Click links in blue for more information.
You’ve probably heard the term Goldilocks economy. Who would have ever thought that the market would be so interested in that little girl with the curly golden locks. In actuality however, it’s really a metaphor for the economy in relation to the famous porridge tasting: not too hot, not too cold, but just right! Although, my favorite line in the story is when she wakes up, sees the three bears and runs away screaming. Even Goldilocks knows the difference between bulls and bears and to run from bears!

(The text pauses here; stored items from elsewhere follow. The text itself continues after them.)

crystal	symmetry	case	method	remark	result
1T-TaSe2	-	-4.5% biaxial strain in the (0001) plane	LDA	-	density of electronic states g(E) within roughly 0.2 eV on either side of the Fermi level 0.455 states/eV per atom; ⟨v_F⟩ 6.522 10⁵ m/s; strain energy per atom 50.24 meV atom⁻¹; average in-plane stress (tensile positive) -9.273 GPa
ZrMoSe4	P2/m	-	rev-vdW-DF2	-	density of electronic states g(E) within roughly 0.2 eV on either side of the Fermi level 0.619 states/eV per atom
orthorhombic hafnium vanadium boride HfVB2	Pmc2_1	-	PBE	-	density of electronic states g(E) within roughly 0.2 eV on either side of the Fermi level 0.376 states/eV per atom
tetragonal sodium tantalum bismuth oxide Na2TaBiO6	P4/mmm	-	PBE	doubtful	density of electronic states g(E) within roughly 0.2 eV on either side of the Fermi level 0.145 states/eV per atom
double perovskite Ba2CaOsO6	-	at 3 GPa	r²SCAN	-	density of electronic states g(E) within roughly 0.2 eV on either side of the Fermi level 0.433 states/eV per atom; spin polarization around the Fermi energy 99.93 %; largest local magnetic moment (spin contribution) 0.885 Bohr magnetons
hexagonal Ba-Pt compound BaPt5	P6/mmm	+1.5% biaxial strain in the (0001) plane, other dimensions held	PBEsol	-	density of electronic states g(E) within roughly 0.2 eV on either side of the Fermi level 0.670 states/eV per atom
β-Zr	Im-3m	-	PBEsol+SOC	-	density of electronic states g(E) within roughly 0.2 eV on either side of the Fermi level 1.666 states/eV per atom; ⟨v_F⟩ 4.264 10⁵ m/s
orthorhombic titanium vanadium niobium silicide TiV2NbSi4	Pmm2	-	WC	-	density of electronic states g(E) within roughly 0.2 eV on either side of the Fermi level 0.566 states/eV per atom
TaW2MoN4	P-3m1	-2.4% biaxial strain in the (0001) plane	PBEsol	-	density of electronic states g(E) within roughly 0.2 eV on either side of the Fermi level 0.397 states/eV per atom; strain energy per atom 29.05 meV atom⁻¹; average in-plane stress (tensile positive) -20.04 GPa
monoclinic Ni-Sn compound Ni3Sn4	C2/m	-0.5% biaxial strain in the (001) plane	PBEsol	-	density of electronic states g(E) within roughly 0.2 eV on either side of the Fermi level 0.401 states/eV per atom; strain energy per atom 0.554 meV atom⁻¹; average in-plane stress (tensile positive) -0.960 GPa
trigonal indium oxide In2O3	P-3m1	on the lattice of Gd2O3	LDA	doubtful	density of electronic states g(E) within roughly 0.2 eV on either side of the Fermi level 0.029 states/eV per atom
delta-HfN	-	+1.2% biaxial strain in the (111) plane	PBEsol	-	density of electronic states g(E) within roughly 0.2 eV on either side of the Fermi level 0.303 states/eV per atom; ⟨v_F⟩ 10.80 10⁵ m/s; average in-plane stress (tensile positive) 5.264 GPa
W7Co	C2/m	-	r²SCAN+rVV10	not the ground state	density of electronic states g(E) within roughly 0.2 eV on either side of the Fermi level 0.462 states/eV per atom; spin polarization around the Fermi energy -5.34 %; largest local magnetic moment (spin contribution) 1.900 Bohr magnetons
rhombohedral Mn2Co4SiSb	R-3m	-	LDA (VWN)	-	density of electronic states g(E) within roughly 0.2 eV on either side of the Fermi level 0.748 states/eV per atom; spin polarization around the Fermi energy -26.81 %; largest local magnetic moment (spin contribution) 2.892 Bohr magnetons
hexagonal Zr6FeTeS	P-6	-	r²SCAN	-	density of electronic states g(E) within roughly 0.2 eV on either side of the Fermi level 0.763 states/eV per atom
rhombohedral ruthenium iridium silicide RuIrSi4	R-3m	-	SCAN	-	density of electronic states g(E) within roughly 0.2 eV on either side of the Fermi level 0.519 states/eV per atom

The Goldilocks type economy is the best of all worlds (according to the stock market that is) and just where we are sitting right now. We have enough growth to keep from dipping back into the abyss but not enough to make Ben Bernanke and his Federal Reserve troupe of financial puppeteers stop the printing presses. The market is essentially reliant on continued stimulus, and the biggest risk to the market would be the Fed quitting QEII early and/or the economy not needing a QE3 and a QE4. Depending on what the Fed does, or should I say, can get away with, will show us which of the 3 little bears to beware of: Inflation bear, deflation bear or stagflation bear.
The main goal of the Quantative easing programs has not only been to bring down interest rates, but to inject liquidity into the banking system to encourage banks to use this surplus liquidity to increase lending. Unfortunately banks continue to hold the vast bulk of this liquidity on deposit at Federal Reserve banks and the amount of loans outstanding at commercial banks has actually declined. From a year ago, the volume of commercial and industrial loans is down -6% from a year ago and total real estate loans, (commercial and residential) is off -5%. If the US economy is going to come back strong and produce jobs, it is essential that credit expand. Given that the banks are afraid to lend and that aggregate demand will remain sluggish due to the deleveraging consumer and aging baby boomer who is past their peak spending years, the economy will continue to slog through the mud.
This Goldilocks environment will bode well for the markets for the moment, where the economy grows slowly, earnings stay strong and the Fed keeps dumping money creating a bigger and bigger bubble. Although bubbles eventually burst, they do give opportunities to investors who know how to play with bubbles. This creates a good chance to make some money here, but don’t throw caution to the wind. The 3 little bears are lurking.